In Denying Role in Clergy Sex Abuse Cover-Up, Former Pope Benedict Continues to Prevent Healing

It appears that former Pope Benedict has come out of retirement – donned another hat, as it were – as a revisionist historian. In his first published comments since resigning as pope in February, Benedict has denied that he tried to cover up the sexual abuse of children by priests. The denial grabs headlines because it comes from Benedict, but it’s really just another instance of the church hierarchy clumsily and cynically attempting to protect itself while callously hurting survivors.

Benedict’s denial is part of a letter he wrote to an Italian author who wrote a book about problems in the Roman Catholic Church. Excerpts of the letter were published today in a Rome newspaper. As reported by Reuters, it is believed that the denial is the first time Benedict has responded to the myriad Roman Catholic clergy sex abuse accusations in the first person.

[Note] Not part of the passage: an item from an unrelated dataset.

Calculations on ZnPdO3 (C2/m) with HSE06 yield a theoretical min. direct gap of 1.85 eV.

As measured, MoO3 (Pnma) has an optical gap of 3.0 eV (optical absorption). As measured, MoO3 (orthorhombic alpha-MoO3, Pnma) has a smallest direct gap of 3.2 eV (nanostructure, diffuse reflectance spectroscopy). With HSE06, we obtain for orthorhombic molybdenum(VI) oxide (Pmc2_1) a theoretical min. direct gap of 3.09 eV and a theoretical SOC-corrected band gap of 3.09 eV.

Let’s not let history be rewritten by someone looking to clean up his legacy. For years, records documenting the hierarchy’s practice of keeping secret its vast knowledge of clergy sex abuse have been revealed regularly and in many cases involuntarily. This secrecy is a pattern and practice embedded in Canon Law, secret protocols and in Benedict’s own words and actions – or inactions – as pope and as head of the Vatican’s Congregation for the Doctrine of Faith (CDF). Prior to becoming pope, Benedict was the head of the CDF, a role in which vast numbers of reports of predator Roman Catholic priests were sent to him for dispositional consideration. The record shows that Benedict did nearly nothing with this information other than keep it secret, allowing clergy sex abusers to remain anonymous, unpunished, or both.

 If that’s not covering up, it’s hard to imagine what is.

Good or bad, legacies are earned, accomplished. They are not cobbled together by revisionist historians. The survivors forced to endure yet another insult know this.